Granting of a loan by husband to wife does not amount to transfer of asset to make it taxable under the Wealth Tax Act, rules the Income Tax Appellate Tribunal



The Income Tax Appellate Tribunal, Bench at Mumbai on Wednesday, reversed an order of the Commissioner of Income Tax (Appeals) to add Rs 2.28 crore to Bollywood actor Mr. Shah Rukh Khan’s (assessee) net wealth being the amount he had lent his wife as interest free loan to buy flat and jewellery.
 
Bollywood actor, Shah Rukh Khan
Mr. Khan’s wife Gauri had used Rs 1.65 crore of amount loaned to her to buy a house in Delhi and Rs 63 lakh for jewellery.

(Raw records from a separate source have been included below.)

Ag3NbTe3S [R3m] | PET-OMAD-S (machine-learned potential) | Debye temperature (elastic) 156.9 K
TiZr₂GeO₈ [Cm], N(O) center (site 6 of 8), 12.5% N | DFT (PBE) | theoretical largest gap near E_F 1.966 eV | theoretical E_LUMO − E_HOMO 0.308 eV
NiPtSi₂ [Pmn2₁] | DFT (PBE) | electronic density of states near the Fermi level (within about 0.2 eV) 0.300 states/eV per atom
SnKAs [P6₃mc], (10-10) slab, 3.6 Å film | DFT (PBEsol) | electron affinity χ 3.7 eV
AlBN2 [P3m1], neutral Al vacancy, under -1% of biaxial strain in the (0001) plane, 36-atom cell, from the pure elements | DFT (PBEsol) | defect formation enthalpy ΔH_f 7.6 eV
Ba2SrCdGe4Si [Cm] | DFT (PBEsol) | unit-cell parameter a 12.46 Å | lattice parameter b 4.364 Å | lattice parameter c 9.046 Å
NbTaNa₂O₆ [R3] | DFT (PBEsol) (remark: doubtful) | hole effective mass (harmonic mean over directions) 4.599 m_0
YInN2 [P4/mmm], neutral In-on-Y antisite, 32-atom cell | DFT (PBE) | average displacement of first-nearest-neighbor atoms away from the defect site -0.012 Å | displacement d_max of the most displaced host atom 0.064 Å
Calculations on gaseous B(NMe2) with PBE0-D3(BJ) yield a B-N distance (centre to ligand) of 1.371 Å, an intrinsic atomic orbital charge on the central B of 0.00 e and a Bader charge on the central B of 0.76 e.

With r²SCAN+rVV10 on rescaled PBEsol geometries, we obtain for the molybdenum impurity atom on the (111) facet of copper (Fm-3m, No. 225) (unreconstructed vicinal (332) surface, close-packed B-type steps (triangular microfacet), terrace width 11.7 Å, one Mo atom per 7.6 Å of step length) (remark: not checked against measurements; a single point with large forces left, so relaxing it would change the energy; relaxed with another moment than this method's; a lower electronic state may be missing) a binding energy to the step (from its best terrace site to its best step site, positive if it gathers at steps) of 0.26 eV, a change in the step energy per length (on moving the Mo from the terrace to the step) of -35 meV/Å, a log10 of the ratio of its best step site's occupancy to its best terrace site's (dilute Boltzmann estimate at 25 °C) of 4.4, a log10 of the ratio of its best step site's occupancy to its best terrace site's (dilute Boltzmann estimate at 200 °C) of 2.8 and a log10 of the ratio of its best step site's occupancy to its best terrace site's (dilute Boltzmann estimate at 400 °C) of 2.0.

Calculations on a vacancy on the O sublattice of monoclinic zirconia (1×10²⁰ cm⁻³ of +2 charged defects on 4-coordinated O sites, within the RTA at 300 K, excluding scattering by free electrons and holes) with HSE06 (partly with r²SCAN force constants) + T-matrix and Boltzmann transport (remark: the same calculation in r2SCAN missed its lab check on dopants that give free carriers; the defect's scattering is probably a little low; the host's anharmonic force constants fit less well than usual; a lower structure may have been missed; this charge state may not be the stable one) yield a phonon frequency (below which 50% of the heat is carried) of 2.6 THz and a phonon mean free path (below which 50% of the heat is carried) of 31 nm.

With CCSD(T)//ωB97X-D3(BJ), we obtain for gaseous PCl2(OEt) (name: dichloro(ethoxy)phosphine) (remark: not checked against measurements) a vertical ionization energy of 10.14 eV, an adiabatic ionization energy of 9.23 eV, an adiabatic electron affinity of 0.79 eV and an anion vertical detachment energy of 3.09 eV.

With r²SCAN+rVV10, we obtain for Hf0.5Zr0.5O2 in the orthorhombic Pbcn structure with 6.25% Ti substitution on the cation sublattice (σ = 0, single SQS configuration, Hf15Zr15Ti2O64) (remark: not checked against measurements) a shortest edge of the pseudocubic cell of 4.933 Å, a middle edge of the pseudocubic cell of 5.178 Å and a longest edge of the pseudocubic cell of 5.664 Å.

Calculations on the reaction Me-amd* + N2H4* → HMe-amd* + NH2NH* on Ir(111) (HMe-amd: N,N'-dimethylacetamidine, Me-amd: N,N'-dimethylacetamidinate) with RPBE//rev-vdW-DF2 (remark: the barrier may be too low, as DFT didn't follow the whole path) yield an activation barrier from the separately adsorbed reactants of 0.82 eV.

With r²SCAN ΔSCF on HSE06 geometries, we obtain for an Al atom (bonded to 1 F at 1.73 Å and 3 O at 1.74 to 1.75 Å; bonded to the added F; 3.7 Å into the amorphous Al2O3 from the interface) at an O vacancy with added F (charge +1; 2.3 Å into the amorphous Al2O3 from the interface) in a stack of amorphous Al2O3 on amorphous InGaZnO4 (remark: atoms' shifts narrowly missed their lab check; one small model of the interface; the frozen core made Al's shifts 12% off in test molecules) a core-level Al 2p binding-energy shift (relative to the same atom without the defect) of 0.69 eV.

Calculations on a 2 QL α-In2Se3 film (AbBcA BaCcB from bottom to top, four-coordinate sides on the outside) (strain: +2% biaxial, stacking order: bottom → top, anions: uppercase) with DFT-LDA (remark: not checked against measurements) yield a calculated band gap of 0.3 eV.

The Commissioner of Income Tax (Appeals) had ordered adding the amount to Mr Khan's net wealth for assessment year 2005-06 on the ground that it amounted to transfer of assets.

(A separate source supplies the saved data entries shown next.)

First-principles data

Formula	Case	Functional	Remark	Core-level Al 2p3/2 binding energy (from the vacuum level of the adsorbate-free surface, calibrated to one measured line) [eV]
clean α-Al2O3(0001) slab	surface Al atom (bonded to 3 O, and to F of the adsorbate; 0.6 Å above the adsorbate-free surface's top heavy atom) beside intact adsorbed WF6, adsorbed at a surface density of 0.73 × 10¹⁴ per cm²	PBEsol ΔSCF on r2SCAN+rVV10 geometries	its lab check passed, but had no case like this; partly dissociated, with a bond stretched by over 18%; its calibration, in a metal, may not carry over; at best metastable, as a reacted form is lower; a bond of the surface opens	79.28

Simulation summary

With HSE, we obtain for In2Ga2PSb3 in No. 38 a calculated ε(lowest unoccupied) − ε(highest occupied) of 0.032 eV. Calculations on the (11-20) surface of LaPt2Ga in No. 194 (thickness t = 10.9 Å) with r²SCAN+SOC (remark: doubtful: it includes the strain energy of another functional's geometry) yield a surface energy per unit area of 1.23 J m-2.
First-principles data

[r2SCAN+rVV10] AgHg₂AlTe₄ in I4̄2m, face: (0 0 1), rich: Te: surface energy of the most stable (001) termination in the Te-rich limit = 0.24 J/m2
[r2SCAN+rVV10] LiZnSb (lithium zinc antimonide) in P6₃mc, (101̄0) surface (remark: perhaps lowered by a distortion): surface energy γ = 0.65 J/m2
[r²SCAN] TaNb₈ in I4/mmm, Rh in dilute solid solution: solution energy of Rh = -1.42 eV, solution energy of Rh referenced to its chemical potential at saturation = 0.19 eV, volume change per Rh solute atom = -5.8 Å3
[r²SCAN] ThFeAl₄ in Pmma: density = 6.18 g cm⁻³, ΔE vs. competing phases = 25 meV per atom, cohesive energy = 4.53 eV/atom, N(EF) = 0.22 per eV per atom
According to MN15, GaI<sub>4</sub>In<sub>2</sub>Na (P2/m) has a calculated VBM–CBM gap of 2.72 eV.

Computed values

scalar-relativistic CCSD(T) gives an isolated neutral Sr–Re atom pair (lowest electronic state found, head-on collision, by centre-of-mass energy) (remark: not checked against measurements; lacks spin-orbit coupling, which matters here) a distance of closest approach at 1 eV of 2.397 Å, a distance of closest approach at 3 eV of 1.988 Å, a distance of closest approach at 10 eV of 1.704 Å, a distance of closest approach at 30 eV of 1.455 Å and a distance of closest approach at 100 eV of 1.182 Å.
PBEsol gives S-doped Σ9 (114)[11̄0] symmetric tilt grain boundary of fcc Rh (one solute atom per 1.23 nm²) (remark: the same calculation in r2SCAN missed its lab check) a solute segregation energy to the lowest-energy site from a substitutional site in bulk Rh (negative if bound) of -0.95 eV.
r2SCAN-D4//rev-vdW-DF2 gives gaseous AlC6H16N in the saturated vapor over solid Al2(NiPr2)2H4 (molecular crystal, space group C2/c, 2 formula units per primitive cell) (remark: the same calculation in rev-vdW-DF2 missed its lab check on differences between like compounds; melting and decomposition are ignored; this method overstates metal-organics' vapor pressures, on average over tenfold; a very soft mode may overstate the entropy and pressure) a mole fraction in the saturated vapor at a total pressure of 1 Torr of 3.5e-06.
optB88-vdW//rev-vdW-DF2 predicts that the reaction WBr5* + Zn* → WBr4* + ZnBr* on W(110) (remark: this method puts whole depositions too far uphill) has a surface reaction energy ΔE, each adsorbate in its own cell of -0.64 eV.
DD-PBE0 on HSE06 geometries predicts that platinum in an interstitial position in beta-Si₃N₄ [P6₃/m, hexagonal] (charge -1, spin 1/2, about C3h symmetry, nucleus: Si with 4 N at 1.76 to 1.78 Å, 2.58 Å from the atom with the most spin, mean of 3 alike) (remark: this charge is never the stable one) has a N↑ − N↓ in the atom's Voronoi cell of 0.032 electrons.
LAK on r2SCAN geometries gives an O atom (bonded to 2 In and 2 Zn; 3.15 Å from the defect) at interstitial H (charge +1; as a hydroxyl; nearest metals Zn at 2.4 Å, In at 2.7 Å, In at 2.7 Å, In at 2.7 Å and Ga at 3.4 Å) in amorphous 3:1:2 indium-gallium-zinc oxide (remark: such values missed their lab check; a learned potential made the glass) a nuclear quadrupole coupling constant C_Q of ¹⁷O of -1.42 MHz.
HSE06 on r2SCAN geometries predicts that an O atom (neighbours Ga at 1.85 Å (which has 4 O), Ga at 1.87 Å (4 O), Ga at 1.98 Å (3 O); 2.47 Å from the defect) at an O vacancy (charge +1; the missing O was bonded to 3 Ga; nearest metals Ga at 1.6 Å, Ga at 2.8 Å, Ga at 2.9 Å, Ga at 3.2 Å and Ga at 3.3 Å) in amorphous Ga₂O₃ (remark: not checked against measurements; a learned potential made the glass; this form is never the stable one in HSE06) has a ¹⁷O isotropic hyperfine coupling constant of -141 MHz, a smallest-magnitude principal component of the oxygen-17 hyperfine interaction of -129 MHz, a ¹⁷O hyperfine coupling Ayy (intermediate-magnitude principal value) of -129 MHz and a largest-magnitude ¹⁷O A-tensor principal component of -166 MHz.
ωB97X-D3(BJ) gives gaseous CoOI2⁻ (quintet, anion of: diiodooxocobalt) a charge on the Co atom from Hirshfeld population analysis (HPA) of 0.20 e, a charge on the O atom from Hirshfeld population analysis (HPA) of -0.40 e, a Hirshfeld charge per I atom of -0.40 e, a Hirshfeld Nα − Nβ for the Co atom of 2.75, a Hirshfeld Nα − Nβ for the O atom of 0.96 and a Hirshfeld spin population on each I atom of 0.14.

It was against the said order of assessment that Mr. Khan preferred an appeal to the Mumbai Bench of the Income Tax Appellate Tribunal

The Mumbai bench of ITAT held on Wednesday that the Commissioner of Wealth Tax (Appeals) was not justified in confirming the addition of Rs 2.28 crore to the actor's net wealth and had erred in holding that the house and jewellery purchased by his wife was an indirect transfer of assets.

Income tax authorities had held that the loan advanced by Shah Rukh Khan was an indirect transfer of assets by the assessee to his wife. Accordingly, the loan amount of Rs 2.28 crore was added to the net wealth of Rs 2.75 crore declared by the actor for assessment year 2005-06.

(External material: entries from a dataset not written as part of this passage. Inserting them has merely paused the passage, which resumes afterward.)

Calculated properties

According to HSE06@PBE, Al3P2As (space group Pmm2) (+2.4% shear strain between [001] and [100]) has a calculated direct gap E_g,dir of 2.089 eV.

According to HSE06@PBE, CsRbPdIBr5 (space group Imm2, orthorhombic) ([010]–[100] shear strain: +4.5%) has a calculated direct gap E_g,dir of 1.097 eV.

At the GFN1-xTB (tight binding) level, zinc-blende SiGe shows a calculated direct gap E_g,dir of 1.857 eV.

At the HSE06 level, HfGe3O8 (space group Amm2) shows a calculated direct gap E_g,dir of 3.635 eV.

According to HSE06, CuCsClI (space group P4/mmm, tetragonal) has a calculated direct gap E_g,dir of 1.841 eV.

According to HSE06@PBE, wurtzite GaN (+1% strain along [11-20], no Poisson relaxation) has a calculated direct gap E_g,dir of 2.831 eV. Experimentally, unstrained GaN (wurtzite, P63mc) has a band gap of 3.42 eV (300 K).

According to HSE06@PBE, sodium niobium oxide (NaNbO3) (space group R3c, rhombohedral) (ε_[0001] = -1.5%, uniaxial) has a calculated direct gap E_g,dir of 4.648 eV. As measured, unstrained NaNbO3 (Pbcm) has a smallest direct gap of 4.45 eV (295 K, spectroscopic ellipsometry).

According to HSEsol, matlockite-type SrFCl (space group P4/nmm, tetragonal) has a calculated direct gap E_g,dir of 7.212 eV.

Computed values

SiTeZr, two-dimensional (2D) nanosheet, uniaxially strained by +3% along a shortest lattice vector, transverse dimensions unchanged / DFT-PBEsol / 2D uniaxial stress σ (positive in tension): 5.059 N/m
4H-SiC in P63mc, Te on C's site, 4H polytype, quasi-cubic (k) C site, neutral, 1e20 defects/cm³ | PBEsol (partly with r²SCAN force constants) + T-matrix and Boltzmann transport (remark: the same calculation in r2SCAN missed its lab check; from a small supercell, whose images affect the defect strongly) | lattice thermal conductivity at 300 K (perpendicular to c): 129 W/(m K) | lattice thermal conductivity at 300 K (along c): 116 W/(m K)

Computed values

| crystal | symmetry | system | method | remark | result |
|---|---|---|---|---|---|
| trigonal Ti2NCl | P-3m1, trigonal | (10-10) slab, 10.5 Å film | MACE-MPA-0 (machine-learned potential) | - | surface energy σ 0.67 J/m^2 |
| 2H-CdI2 | P-3m1 | sheet, 4 layers | PBE+D3(BJ) | - | electron affinity 3.91 eV |
| FeRu3 | P63/mmc | (0001) surface, 6.2 Å film | RPBE | doubtful | calculated band gap Eg 0.00 eV |
| cubic SnZn3Te4 | Pm-3m, cubic | - | LDA (VWN) | doubtful: it includes the strain energy of another functional's geometry | enthalpy of mixing ΔH_mix from the Fm-3m end members SnTe and ZnTe 35.03 meV atom⁻¹ |
| orthorhombic NiPtCo | Imm2, orthorhombic | (0 1 0) slab, 8.9 Å film | DFT (PBE) | - | N(E) within ~0.2 eV of EF 1.269 states/eV per atom; spin polarization around the Fermi energy -64.62 %; maximum atom-resolved spin moment 1.951 μB |
| cubic BaCl2 | Fm-3m, cubic | neutral Ba vacancy, 24-atom cell | DFT (PBE) | - | calculated largest gap near EF 5.389 eV; calculated occupied-unoccupied gap 0.000 eV |
| rhombohedral ordered NaTa0.5Nb0.5S3 | R3, rhombohedral | - | DFT (PBE) | - | average electron effective mass 0.51 m₀ |
| orthorhombic NbTiB2 | Amm2, orthorhombic | neutral B vacancy (site 2 of 2), 28-atom cell | AM05 | - | N(E) within ~0.4 eV of EF 0.475 states/eV per atom |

Computed values

Formula; Symmetry; Functional; Remark; net magnetization [μB/atom]
CsAs₂Cl₇; Pnma; r²SCAN; -; 0.0
AgNbO₃; Fd3̄m; r²SCAN; -; 0.0
Nb3Ge5; I-42m; r²SCAN; -; 0.0
ZrRuO₄; Pca2₁; r²SCAN; -; 0.0
MgAl₂SnO₆; P1; r²SCAN; -; 0.0
CrP₂N₅; P1; r²SCAN+rVV10; the magnetic order is undecided; 0.4
Au₂GeSiP₂; P1; r²SCAN+rVV10; -; 0.0
ZnGe(NH₃)₂S₃; R3; HSE06; -; 0.0
LiMnOs3; Pbcm; r²SCAN; -; 0.0
MgMnO₃; R3̄; r²SCAN+U; -; 0.6
Ni₃VO₅; P1̄; r²SCAN+U; -; 0.3
ScNiSi₃; Cmmm; r²SCAN; -; 0.0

Mr. Khan’s contention was that that he had extended a loan to his wife which cannot be said to be a transfer of assets. Counsel appearing for Mr. Shah Rukh Khan cited a judgment of the Karnataka High Court to support his argument that the loan given by Mr. Khan to his wife was recorded in the books of account and cannot be treated as transfer of assets from husband to wife.

Income Tax Department on the other hand argued that the loan amounted to indirect transfer of assets within the meaning of section 4(1)(a)(i) of the Wealth Tax Act.

The ITAT, Bench at Mumbai however, held that extending a loan to wife does not fall within the definition of 'Asset' under the provisions of the Wealth Tax Act and therefore it cannot be said that there was a transfer of asset from husband to wife as argued by the Income Tax authorities.

"We are not agreeing with the Assessing Officer since there is no 'transfer of asset' by the assessee rather an asset has been purchased in the form of a residential house after taking an interest free cash loan from the assessee. In our view, there is no transfer of asset by the assessee, as has been canvassed by IT Counsel and also held by IT Assessing Officer and IT Commissioner (Appeals)," ITAT members D Karunakara Rao and Joginder Singh ruled.

Wealth Tax is levied at one per cent on the net wealth (of an assessee) exceeding Rs 30 lakhs in a year. Net Wealth includes residential houses (with one house getting exemption) and jewellery.